Our Lord says to His Apostles: “I dispose to you a kingdom, that you may eat and drink at My table in My kingdom and may sit upon thrones, judging the twelve tribes of Israel.”[268] And St. Paul says: “Know you not that we shall judge angels, how much more things of this world?”[269] If the Apostles may sit at the table of the Lord in heaven without prejudice to His majesty, surely Our Lady can stand as an advocate before Him without infringing on His rights. If they can exercise the dread prerogative of judges of angels and of men without trespassing on the Divine judgeship of Jesus, surely Mary can fulfill the more modest function of intercessor with her Son without intruding on His supreme mediatorship, for higher is the office of judge than that of advocate.
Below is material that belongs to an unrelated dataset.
| crystal | case | method | remark | ¹⁷O quadrupole coupling C_Q (eQV_zz/h) [MHz] |
|---|---|---|---|---|
| a-InGaZnO₄ (low density, 5.24 g/cc) | O atom (bonded to 2 Ga and 1 Zn at 1.85 to 1.99 Å), quenched, defect-free, sample ID 8 | LAK on r2SCAN geometries | such values missed their lab check; a learned potential made the glass | 3.72 |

And yet, while no one is ever startled at the power given to the Apostles, many are impatient of the lesser privilege claimed for Mary.
III. Is It Lawful To Imitate Her As A Model?
But while the exalted privileges of Mary render her worthy of our veneration, while her saintly influence renders her worthy of our invocation, her personal life is constantly held up to us as a pattern worthy of our imitation. If she occupies so prominent a place in our pulpits, this prominence is less due to her prerogatives as a mother, or to her intercession as a patroness, than to her example as a Saint.
After our Lord Jesus Christ, no one has ever exercised so salutary and so dominant an influence as the Blessed Virgin on society, on the family and on the individual.
The Mother of Jesus exercises throughout the Christian commonwealth that hallowing influence which a good mother wields over the Christian family.
What temple or chapel, how rude soever it may be, is not adorned with a painting or a statue of the Madonna? What house is not embellished with an image of Mary? What Catholic child is a stranger to her familiar face?
The priest and the layman, the scholar and the illiterate, the prince and the peasant, the mother and the maid, acknowledge her benign sway.